▶ [WORK REQUEST]: Within the entries below, find the portion that opens with the line containing "Mo -0.223 7.925 8.841" and closes with the line containing "O 7.253 3.027 23.772". Retype that portion exactly and only.

Items from a dataset:
• • • • • • •
Relaxed crystal structures

Ta2NbCo9 (P-3m1), relaxed in r2SCAN:
{"group": "P-3m1", "cell": {"a": 5.12, "c": 6.271}, "sites": [["Nb", "1a", 0, 0, 0], ["Ta", "2d", "1/3", "2/3", 0.3331], ["Co", "3e", 0.5, 0, 0], ["Co", "6i", 0.8333, 0.1667, 0.3334]]}

WCo3 (P63/mmc), no spin, relaxed in r2SCAN:
{"group": "P6_3/mmc", "cell": {"a": 5.056, "c": 4.049}, "sites": [["W", "2c", "1/3", "2/3", 0.25], ["Co", "6h", 0.8386, 0.6772, 0.25]]}

TiTa2Co9 (P63/mmc), no spin, relaxed in r2SCAN:
{"group": "P6_3/mmc", "cell": {"a": 5.091, "c": 12.298}, "sites": [["Ti", "2c", "1/3", "2/3", 0.25], ["Ta", "4f", "1/3", "2/3", 0.5831], ["Co", "6h", 0.8423, 0.6846, 0.25], ["Co", "12k", 0.8418, 0.6836, 0.584]]}

TiTa2Co9 (P-3m1), relaxed in r2SCAN:
{"group": "P-3m1", "cell": {"a": 5.102, "c": 6.253}, "sites": [["Ti", "1a", 0, 0, 0], ["Ta", "2d", "1/3", "2/3", 0.3407], ["Co", "3e", 0.5, 0, 0], ["Co", "6i", 0.8343, 0.1657, 0.3296]]}

TiV2Co9 (P-3m1), relaxed in r2SCAN:
{"group": "P-3m1", "cell": {"a": 5.007, "c": 6.128}, "sites": [["Ti", "1a", 0, 0, 0], ["V", "2d", "1/3", "2/3", 0.3266], ["Co", "3e", 0.5, 0, 0], ["Co", "6i", 0.831, 0.169, 0.3386]]}

Ta2Co9Si (P-3m1), relaxed in r2SCAN:
{"group": "P-3m1", "cell": {"a": 5.078, "c": 6.171}, "sites": [["Si", "1a", 0, 0, 0], ["Ta", "2d", "1/3", "2/3", 0.3575], ["Co", "3e", 0.5, 0, 0], ["Co", "6i", 0.8379, 0.1621, 0.3197]]}

WTc2Co9 (P-3m1), no spin, relaxed in r2SCAN:
{"group": "P-3m1", "cell": {"a": 5.004, "c": 6.135}, "sites": [["W", "1a", 0, 0, 0], ["Tc", "2d", "1/3", "2/3", 0.3302], ["Co", "3e", 0.5, 0, 0], ["Co", "6i", 0.8318, 0.1682, 0.3355]]}

Ti2WCo9 (P-3m1), relaxed in r2SCAN:
{"group": "P-3m1", "cell": {"a": 5.051, "c": 6.191}, "sites": [["W", "1a", 0, 0, 0], ["Ti", "2d", "1/3", "2/3", 0.3302], ["Co", "3e", 0.5, 0, 0], ["Co", "6i", 0.8337, 0.1663, 0.3331]]}

TiTa2Co9 (P4/mmm), relaxed in r2SCAN:
{"group": "P4/mmm", "cell": {"a": 3.607, "c": 10.834}, "sites": [["Ti", "1a", 0, 0, 0], ["Ta", "2g", 0, 0, 0.3335], ["Co", "1c", 0.5, 0.5, 0], ["Co", "2h", 0.5, 0.5, 0.3312], ["Co", "4i", 0, 0.5, 0.1627], ["Co", "2e", 0, 0.5, 0.5]]}

YTa2Co9 (R-3m), no spin, relaxed in r2SCAN:
{"group": "R-3m", "cell": {"a": 4.727, "c": 23.082}, "sites": [["Y", "3a", 0, 0, 0], ["Ta", "6c", 0, 0, 0.1406], ["Co", "3b", 0, 0, 0.5], ["Co", "6c", 0, 0, 0.3344], ["Co", "18h", 0.5022, 0.4978, 0.0852]]}

HfTa2Co9 (P-3m1), relaxed in r2SCAN:
{"group": "P-3m1", "cell": {"a": 5.155, "c": 6.313}, "sites": [["Hf", "1a", 0, 0, 0], ["Ta", "2d", "1/3", "2/3", 0.3306], ["Co", "3e", 0.5, 0, 0], ["Co", "6i", 0.8315, 0.1685, 0.338]]}

Relaxed structures: NaCo5O3F5

One point defect at a time was put into NaCo5O3F5: O vacancy (site 3 of 3); Co vacancy (next to 4 F and 2 O); H interstitial. The perfect cell has 28 atoms. Its lattice was held, and the atoms relaxed.

A neutral O vacancy (site 3 of 3) in NaCo5O3F5 (Cm), 28-atom cell, spin-polarized, not the ground state, relaxed in PBE:
27
Lattice="-5.994 0 0 2.997 2.9447 -4.4006 -2.997 -9.5284 -4.4011" pbc="T T T"
Co 0 -6.247 -8.544
O 0 -4.662 -7.514
Co -2.997 -6.512 -6.927
Na -5.994 -8.014 -5.568
F -4.47 -6.391 -5.583
F -1.524 -6.391 -5.583
Co -5.994 -4.913 -5.47
Na 0 -1.835 -5.533
F -1.523 -0.218 -5.531
F 1.523 -0.218 -5.531
F -4.431 -3.42 -5.406
F -1.563 -3.42 -5.406
Co -2.997 -2.998 -4.009
O 0 1.369 -3.503
O -5.994 -5.2 -3.439
F -2.997 1.389 -3.386
F -2.997 -4.85 -3.306
O 0 -1.625 -3.259
Co -4.662 -0.181 -3.341
Co -1.332 -0.181 -3.341
Co -7.332 -6.587 -3.183
Co -4.656 -6.587 -3.183
O -2.997 -1.374 -3.055
Co -5.994 -3.376 -2.604
Co -2.997 -1.617 -1.081
F -4.556 -0.045 -1.132
F -1.438 -0.045 -1.132

A neutral Co vacancy (next to 4 F and 2 O) in NaCo5O3F5 (Cm), 28-atom cell, spin-polarized, not the ground state, relaxed in PBE:
27
Lattice="-5.994 0 0 2.997 2.9447 -4.4006 -2.997 -9.5284 -4.4011" pbc="T T T"
Co -0.025 -6.211 -8.595
O -0.062 -4.559 -7.717
O -2.852 -4.875 -7.635
Co -2.912 -6.531 -6.744
Na -5.944 -7.941 -5.592
F -4.397 -6.448 -5.55
F -4.461 -3.404 -5.494
Na -0.055 -1.94 -5.506
F -1.526 -0.201 -5.497
F 1.466 -0.243 -5.536
F -1.538 -6.51 -5.391
F -1.637 -3.394 -5.324
Co -3.104 -3.001 -4.159
Co -4.651 -0.189 -3.356
Co -1.355 -0.174 -3.353
O 0.022 1.331 -3.442
F -3.004 1.449 -3.41
Co -4.607 -6.42 -3.253
F -3.264 -4.87 -3.296
Co -7.362 -6.585 -3.223
O -0.019 -1.614 -3.207
O -6.005 -5.148 -3.097
O -3.028 -1.393 -3.064
Co -6.02 -3.372 -2.656
F -1.461 -0.077 -1.13
F -4.518 -0.039 -1.077
Co -3.015 -1.653 -1.037

A neutral H interstitial in NaCo5O3F5 (Cm), 28-atom cell, spin-polarized, not the ground state, relaxed in PBE:
29
Lattice="-5.994 0 0 2.997 2.9447 -4.4006 -2.997 -9.5284 -4.4011" pbc="T T T"
Co 0 -6.209 -8.496
O -2.997 -4.944 -7.637
O 0 -4.694 -7.414
Co -2.997 -6.616 -6.861
Na -5.994 -8.084 -5.532
F -4.465 -6.483 -5.458
F -1.529 -6.483 -5.458
Co -5.994 -4.927 -5.484
F -1.536 -0.238 -5.505
F 1.536 -0.238 -5.505
F -4.423 -3.377 -5.423
F -1.571 -3.377 -5.423
Na 0 -1.844 -5.425
Co -2.997 -2.989 -3.997
O -5.994 -5.088 -3.55
O 0 1.295 -3.484
Co -4.572 -0.107 -3.371
Co -1.422 -0.107 -3.371
F -2.997 1.412 -3.383
F -2.997 -4.869 -3.252
Co -7.351 -6.515 -3.238
Co -4.637 -6.515 -3.238
O 0 -1.599 -2.976
O -2.997 -1.355 -3.038
Co -5.994 -3.552 -2.542
H 0 -1.349 -2.026
Co -2.997 -1.642 -1.057
F -4.59 -0.104 -1.095
F -1.404 -0.104 -1.095
Relaxed crystal structures

Ag2Ga2Se3S (C2), relaxed in HSE06:
{"group": "C2", "cell": {"a": 12.34, "b": 6.005, "c": 5.927, "beta": 118.03}, "sites": [["Ag", "4c", 0.1183, 0, 0.8531], ["Ga", "4c", 0.1233, 0.4854, 0.3779], ["Se", "2a", 0, 0.7048, 0], ["Se", "4c", 0.2486, 0.2352, 0.2794], ["S", "2b", 0, 0.2845, 0.5]]}

Ag2Ga2SeS3 (C2), relaxed in HSE06:
{"group": "C2", "cell": {"a": 12.054, "b": 5.791, "c": 5.88, "beta": 118.43}, "sites": [["Ag", "4c", 0.1326, 0, 0.8704], ["Ga", "4c", 0.1267, 0.4835, 0.3815], ["Se", "2a", 0, 0.7085, 0], ["S", "2b", 0, 0.2764, 0.5], ["S", "4c", 0.2492, 0.2343, 0.2928]]}

Ga2Se3 (Cc), relaxed in HSE06:
{"group": "Cc", "cell": {"a": 6.744, "b": 11.893, "c": 6.698, "beta": 108.41}, "sites": [["Ga", "4a", 0, 0.0851, 0], ["Ga", "4a", 0.0324, 0.2512, 0.5038], ["Se", "4a", 0.1352, 0.4136, 0.3629], ["Se", "4a", 0.1458, 0.2553, 0.8897], ["Se", "4a", 0.1598, 0.0783, 0.3842]]}

Ag2S3 (C2/c), relaxed in HSE06:
{"group": "C2/c", "cell": {"a": 18.726, "b": 4.943, "c": 8.793, "beta": 140.07}, "sites": [["Ag", "8f", 0.3096, 0.596, 0.2787], ["S", "8f", 0.3695, 0.6673, 0.0956], ["S", "4e", 0, 0.4185, 0.25]]}

Relaxed structures: LaLuO3

Hydrostatic pressure was applied to LaLuO3. The atoms and the lattice relaxed at each pressure.

LaLuO3 (P3m1), at 4 GPa, relaxed in PBE (VASP):
{"group": "P3m1", "cell": {"a": 3.74, "c": 5.884}, "sites": [["La", "1b", "1/3", "2/3", 0.7748], ["Lu", "1a", 0, 0, 0.2654], ["O", "1a", 0, 0, 0.6276], ["O", "1b", "1/3", "2/3", 0.3273], ["O", "1c", "2/3", "1/3", 0.0048]]}

LaLuO3 (P3m1), at 8 GPa, relaxed in PBE (VASP):
{"group": "P3m1", "cell": {"a": 3.719, "c": 5.789}, "sites": [["La", "1b", "1/3", "2/3", 0.7749], ["Lu", "1a", 0, 0, 0.2624], ["O", "1a", 0, 0, 0.6284], ["O", "1b", "1/3", "2/3", 0.3272], ["O", "1c", "2/3", "1/3", 0.0072]]}

LaLuO3 (P3m1), at 16 GPa, relaxed in PBE (VASP):
{"group": "P3m1", "cell": {"a": 3.685, "c": 5.625}, "sites": [["La", "1b", "1/3", "2/3", 0.7758], ["Lu", "1a", 0, 0, 0.2576], ["O", "1a", 0, 0, 0.6299], ["O", "1b", "1/3", "2/3", 0.3263], ["O", "1c", "2/3", "1/3", 0.0104]]}

Relaxed structures: I4122 CdAs2(100) on R-3c Al2O3(0001)

1 cell of CdAs2(100) on 2 of Al2O3(0001), with [001] along [1-210]; the film is strained by +2.9% and +1.0% in the plane and −2.9% along its normal. The learned potential PET-MAD placed the film on the substrate, for up to three pairs of terminations. DFT then relaxed up to 6 Å on each side of the interface, with the rest of the substrate held and the rest of the film rigid, and the same atoms of each slab alone.

The strained slab of I4122 CdAs2(100) alone (24 As and 12 Cd atoms), relaxed in r2SCAN+rVV10:
36
Lattice="4.7491 0 0 0 8.2256 0 0 0 35.84" pbc="T T F"
Cd 4.587 4.896 6.658
As 2.626 6.502 6.658
As 4.083 7.884 8.096
As 1.801 4.817 8.284
As 0.458 6.363 9.706
Cd 2.324 0.165 10.035
Cd 3.604 4.334 10.366
As 0.524 2.169 10.556
As 4.085 0.703 12.102
As 1.708 3.632 12.107
As 2.894 2.165 13.645
Cd 1.13 0.116 14.047
Cd 4.655 4.219 14.049
As 2.893 6.283 14.442
As 1.71 4.816 15.984
As 4.083 7.745 15.99
As 0.52 6.278 17.528
Cd 2.281 0.106 17.932
Cd 3.505 4.229 17.929
As 0.518 2.17 18.325
As 4.085 0.703 19.867
As 1.708 3.632 19.872
As 2.894 2.165 21.411
Cd 1.13 0.116 21.812
Cd 4.655 4.219 21.814
As 2.893 6.283 22.207
As 1.71 4.816 23.749
As 4.083 7.745 23.755
As 0.519 6.28 25.279
Cd 2.198 0.196 25.547
Cd 3.477 4.261 25.788
As 0.598 2.268 26.179
As 4.014 0.728 27.576
As 1.753 3.762 27.759
Cd 1.225 0.653 29.231
As 3.13 2.355 29.206

Relaxed structures: PdTeSe

Films of PdTeSe with (11-20) faces were cut to different thicknesses. Each has the bulk's composition, and bare surfaces. The in-plane lattice was held at the bulk's, and all atoms relaxed.

PdTeSe (P3m1), relaxed in PBE (VASP):
{"group": "P3m1", "cell": {"a": 3.956, "c": 5.017}, "sites": [["Pd", "1a", 0, 0, 0.0099], ["Se", "1b", "1/3", "2/3", 0.2613], ["Te", "1c", "2/3", "1/3", 0.7289]]}

The (11-20) surface of PdTeSe (P3m1), 3.9 Å film, relaxed in PBE (VASP):
6
Lattice="6.8536 0 0 0 5.0139 0 0 0 14.9527" pbc="T T F"
Se 5.143 3.507 6.123
Te 1.711 1.661 7.069
Pd -0.001 4.859 7.483
Pd 3.426 4.859 7.47
Te 5.138 1.661 7.883
Se 1.716 3.507 8.83

The (11-20) surface of PdTeSe (P3m1), 5.9 Å film, relaxed in PBE (VASP):
9
Lattice="6.8536 0 0 0 5.0139 0 0 0 16.9054" pbc="T T F"
Te 1.295 1.389 6.602
Se 5.563 3.709 6.65
Pd 3.442 4.958 6.674
Te 4.675 1.561 8.453
Se 2.157 3.424 8.453
Pd 6.838 4.988 8.453
Pd 3.442 4.958 10.232
Te 1.295 1.389 10.304
Se 5.563 3.709 10.255

The (11-20) surface of PdTeSe (P3m1), 7.8 Å film, relaxed in PBE (VASP):
12
Lattice="6.8536 0 0 0 5.0139 0 0 0 18.8581" pbc="T T F"
Te 1.011 0.885 6.238
Se 5.86 4.109 6.335
Pd 3.459 4.926 6.638
Te 4.58 1.496 8.492
Se 2.238 3.631 8.543
Pd 6.84 5.008 8.522
Se 5.665 3.631 10.315
Pd 3.413 5.008 10.337
Te 1.153 1.496 10.366
Pd 0.032 4.926 12.22
Se 2.433 4.109 12.523
Te 4.437 0.885 12.62

The (11-20) surface of PdTeSe (P3m1), 9.8 Å film, relaxed in PBE (VASP):
15
Lattice="6.8536 0 0 0 5.0139 0 0 0 20.8108" pbc="T T F"
Te 1.351 1.447 6.613
Se 5.509 3.609 6.65
Pd 3.453 4.963 6.845
Se 2.035 3.42 8.277
Te 4.757 1.592 8.377
Pd 6.843 4.971 8.37
Pd 3.492 0.025 10.405
Te 1.204 1.245 10.405
Se 5.665 3.85 10.405
Te 4.757 1.592 12.433
Pd 6.843 4.971 12.441
Se 2.035 3.42 12.534
Pd 3.453 4.963 13.966
Te 1.351 1.447 14.197
Se 5.509 3.609 14.16

Relaxed structures from a DFT study of Al on Si's site in a stack of amorphous SiO2 between Mo(110) electrodes with 1.8 more O per nm²

They can include metastable forms and reference structures, such as a clean host or a free molecule. Learned potentials proposed many of the starting structures, and made any amorphous part.

A periodic cell (Mo80O88Si42), relaxed in r2SCAN:
210
Lattice="10.3305 0 0 -0.961 10.8722 0 0.6395 -0.0669 28.3016" pbc="T T T"
Mo 8.029 3.14 0.035
Mo 5.349 3.815 0.038
Mo 2.807 4.337 0.032
Mo 5.145 6.483 0.011
Mo 2.479 7.239 0.042
Mo 7.408 8.595 0.021
Mo -0.428 10.729 0.035
Mo 8.19 0.509 0.112
Mo 2.982 1.759 0.085
Mo 7.764 5.911 0.094
Mo -0.086 7.81 0.053
Mo 2.128 9.901 0.133
Mo 4.415 0.036 2.155
Mo 9.402 1.425 2.203
Mo 6.761 2.14 2.217
Mo 4.173 2.771 2.226
Mo 1.48 3.467 2.206
Mo 9.174 4.146 2.218
Mo 6.544 4.832 2.203
Mo 3.904 5.506 2.17
Mo 1.246 6.175 2.229
Mo 8.941 6.853 2.185
Mo 6.265 7.559 2.167
Mo 3.662 8.21 2.208
Mo 1.013 8.915 2.214
Mo 8.714 9.567 2.164
Mo 6.048 10.291 2.174
Mo 1.707 0.768 2.254
Mo 8.22 0.417 4.425
Mo 5.586 1.087 4.434
Mo 2.932 1.752 4.437
Mo 7.992 3.125 4.434
Mo 2.698 4.477 4.433
Mo 7.736 5.848 4.428
Mo 5.085 6.524 4.425
Mo 2.462 7.199 4.429
Mo -0.191 7.887 4.433
Mo 7.494 8.57 4.41
Mo 4.857 9.239 4.417
Mo 2.216 9.922 4.441
Mo -0.44 10.621 4.443
Mo 0.278 2.471 4.465
Mo 5.335 3.808 4.452
Mo 0.05 5.18 4.46
Mo 4.397 0.064 6.614
Mo 6.528 4.801 6.648
Mo 6.303 7.557 6.609
Mo 1.032 8.91 6.631
Mo 1.706 0.772 6.692
Mo 9.409 1.441 6.719
Mo 6.763 2.107 6.695
Mo 4.112 2.788 6.694
Mo 1.48 3.466 6.676
Mo 9.16 4.162 6.698
Mo 3.866 5.517 6.668
Mo 1.245 6.176 6.705
Mo 8.918 6.892 6.662
Mo 3.659 8.203 6.668
Mo 8.706 9.6 6.69
Mo 6.069 10.244 6.654
Mo 5.166 6.5 8.742
Mo 8.264 0.497 8.849
Mo 5.61 1.037 8.763
Mo 2.989 1.67 8.776
Mo -0.006 5.128 8.812
Mo 7.723 5.954 8.775
Mo -0.223 7.925 8.841
Mo 4.862 9.303 8.759
Mo 2.21 9.939 8.754
Mo 0.202 2.584 8.927
Mo 7.869 3.118 8.905
Mo 5.253 3.954 8.94
Mo 2.512 7.306 8.932
Mo 7.382 8.61 8.949
Mo -0.384 10.437 8.894
Mo 2.623 4.388 8.952
O 1.876 2.754 10.034
O 9.366 6.324 10.306
O 9.837 0.721 10.381
O 4.137 6.984 10.523
O 6.462 3.228 10.585
Si 1.214 8.775 10.813
Si 4.287 5.374 10.913
O 7.099 8.502 10.877
O 2.71 5.038 11.344
Si 9.812 6.565 11.887
O 0.682 7.657 11.902
O 1.768 9.911 11.86
Si 9.803 0.631 12.025
Si 6.54 3.962 12.043
O 5.305 5.011 12.177
O 8.126 4.455 12.266
O 0.251 5.206 12.414
Si 7.634 8.617 12.384
O 8.424 10.034 12.522
O 0.923 0.901 12.618
O 8.883 1.831 12.584
Si 1.799 4.757 12.654
O 8.585 7.304 12.683
O 4.064 9.95 13.023
O 1.988 3.211 13.068
O 6.719 2.957 13.348
Si 8.367 3.17 13.321
Si 2.472 10.158 13.28
O 6.427 8.715 13.467
Si 1.788 1.728 13.676
O 3.118 0.807 13.822
O 2.4 5.633 13.856
Si 5.144 9.433 14.12
O 2.001 9.086 14.425
O 9.252 3.499 14.634
O 5.497 10.774 14.963
O 1.028 1.953 15.105
O 4.405 8.357 15.082
Si 2.398 5.376 15.449
O 5.345 2.392 15.498
Si 2.871 8.371 15.608
Si 0.127 3.174 15.717
O 3.768 4.586 15.809
O 1.086 4.491 15.89
Si 6.257 1.123 15.974
O 2.366 6.887 16.043
O 7.746 1.622 16.335
Si 4.911 3.645 16.435
O 6.283 4.45 16.849
O 2.785 9.31 16.922
O 9.839 2.72 17.166
O 5.247 6.795 17.339
O 5.579 0.665 17.376
Si 8.71 1.613 17.624
O 0.35 9.885 17.675
O 9.35 0.149 17.835
O 4.288 3.006 17.79
Si 6.413 5.718 17.849
O 7.966 6.177 18.054
Si 1.902 10.015 18.057
O 3.182 0.707 18.317
Si 4.567 1.516 18.333
Si 9.391 10.054 18.628
Si 4.476 6.67 18.799
O 8.751 8.579 18.807
O 2.917 6.207 18.902
O 7.861 1.853 19.009
O 0.204 6.601 19.091
Si 8.939 7 19.102
O 5.599 5.545 19.295
O 2.171 9.281 19.45
O 4.699 8.09 19.498
O 5.295 1.617 19.771
Si 1.605 6.277 19.896
Si 6.823 1.167 20.079
O 5.87 10.409 20.083
O 9.811 10.715 20.06
O 8.363 6.719 20.58
O 1.41 4.877 20.687
Si 5.195 9.062 20.674
Si 2.309 8.938 21.009
O 1.981 7.352 21.057
O 6.347 8.307 21.513
O 3.814 9.326 21.52
O 7.19 1.659 21.564
Si -0.205 10.53 21.648
Si 7.371 7.074 21.787
O 1.167 9.697 21.85
Si 1.28 4.346 22.205
O 6.528 5.78 22.197
O 8.799 9.799 22.234
O 10.283 3.409 22.341
O 0.997 1.021 22.479
O 2.537 3.368 22.613
Si 7.442 1.569 23.139
O 8.237 7.463 23.099
O 4.907 4.203 23.241
Si 10.374 2.066 23.265
O 1.25 5.576 23.268
O 8.991 1.246 23.444
Si 5.785 5.5 23.588
Si 8.388 8.992 23.573
O 7.253 3.027 23.772
Si 3.581 3.533 23.836
O 6.48 0.509 23.895
O 4.852 6.72 24.055
O 7.052 9.389 24.396
O 9.678 9.14 24.548
O 4.009 2.251 24.732
O 0.517 2.566 24.74
O 4.352 9.132 24.707
O 6.832 5.268 24.828
Si 1.781 5.656 24.819
O 2.969 4.565 24.916
Si 5.659 10.097 24.88
O 2.458 7.146 25.041
Si 4.043 7.595 25.14
Si 7.259 3.756 25.193
O 0.49 5.095 25.698
O 8.676 3.583 25.968
O 6.088 3.104 26.131
Si 10.394 3.473 26.056
Si 9.793 9.053 26.127
Si 4.523 2.393 26.304
O 5.719 10.479 26.461
O 4.614 7.443 26.691
O 9.304 7.628 26.787
O 0.936 9.332 26.768
O 8.839 10.136 26.925
O 2.486 5.597 27.212
Mo 5.521 9.131 28.134
Mo 6.178 0.901 28.219
Mo 0.91 2.427 28.298
Mo 0.785 5.121 28.264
• • • • • • •
▶ [EXERCISE OUTPUT]:
Mo -0.223 7.925 8.841
Mo 4.862 9.303 8.759
Mo 2.21 9.939 8.754
Mo 0.202 2.584 8.927
Mo 7.869 3.118 8.905
Mo 5.253 3.954 8.94
Mo 2.512 7.306 8.932
Mo 7.382 8.61 8.949
Mo -0.384 10.437 8.894
Mo 2.623 4.388 8.952
O 1.876 2.754 10.034
O 9.366 6.324 10.306
O 9.837 0.721 10.381
O 4.137 6.984 10.523
O 6.462 3.228 10.585
Si 1.214 8.775 10.813
Si 4.287 5.374 10.913
O 7.099 8.502 10.877
O 2.71 5.038 11.344
Si 9.812 6.565 11.887
O 0.682 7.657 11.902
O 1.768 9.911 11.86
Si 9.803 0.631 12.025
Si 6.54 3.962 12.043
O 5.305 5.011 12.177
O 8.126 4.455 12.266
O 0.251 5.206 12.414
Si 7.634 8.617 12.384
O 8.424 10.034 12.522
O 0.923 0.901 12.618
O 8.883 1.831 12.584
Si 1.799 4.757 12.654
O 8.585 7.304 12.683
O 4.064 9.95 13.023
O 1.988 3.211 13.068
O 6.719 2.957 13.348
Si 8.367 3.17 13.321
Si 2.472 10.158 13.28
O 6.427 8.715 13.467
Si 1.788 1.728 13.676
O 3.118 0.807 13.822
O 2.4 5.633 13.856
Si 5.144 9.433 14.12
O 2.001 9.086 14.425
O 9.252 3.499 14.634
O 5.497 10.774 14.963
O 1.028 1.953 15.105
O 4.405 8.357 15.082
Si 2.398 5.376 15.449
O 5.345 2.392 15.498
Si 2.871 8.371 15.608
Si 0.127 3.174 15.717
O 3.768 4.586 15.809
O 1.086 4.491 15.89
Si 6.257 1.123 15.974
O 2.366 6.887 16.043
O 7.746 1.622 16.335
Si 4.911 3.645 16.435
O 6.283 4.45 16.849
O 2.785 9.31 16.922
O 9.839 2.72 17.166
O 5.247 6.795 17.339
O 5.579 0.665 17.376
Si 8.71 1.613 17.624
O 0.35 9.885 17.675
O 9.35 0.149 17.835
O 4.288 3.006 17.79
Si 6.413 5.718 17.849
O 7.966 6.177 18.054
Si 1.902 10.015 18.057
O 3.182 0.707 18.317
Si 4.567 1.516 18.333
Si 9.391 10.054 18.628
Si 4.476 6.67 18.799
O 8.751 8.579 18.807
O 2.917 6.207 18.902
O 7.861 1.853 19.009
O 0.204 6.601 19.091
Si 8.939 7 19.102
O 5.599 5.545 19.295
O 2.171 9.281 19.45
O 4.699 8.09 19.498
O 5.295 1.617 19.771
Si 1.605 6.277 19.896
Si 6.823 1.167 20.079
O 5.87 10.409 20.083
O 9.811 10.715 20.06
O 8.363 6.719 20.58
O 1.41 4.877 20.687
Si 5.195 9.062 20.674
Si 2.309 8.938 21.009
O 1.981 7.352 21.057
O 6.347 8.307 21.513
O 3.814 9.326 21.52
O 7.19 1.659 21.564
Si -0.205 10.53 21.648
Si 7.371 7.074 21.787
O 1.167 9.697 21.85
Si 1.28 4.346 22.205
O 6.528 5.78 22.197
O 8.799 9.799 22.234
O 10.283 3.409 22.341
O 0.997 1.021 22.479
O 2.537 3.368 22.613
Si 7.442 1.569 23.139
O 8.237 7.463 23.099
O 4.907 4.203 23.241
Si 10.374 2.066 23.265
O 1.25 5.576 23.268
O 8.991 1.246 23.444
Si 5.785 5.5 23.588
Si 8.388 8.992 23.573
O 7.253 3.027 23.772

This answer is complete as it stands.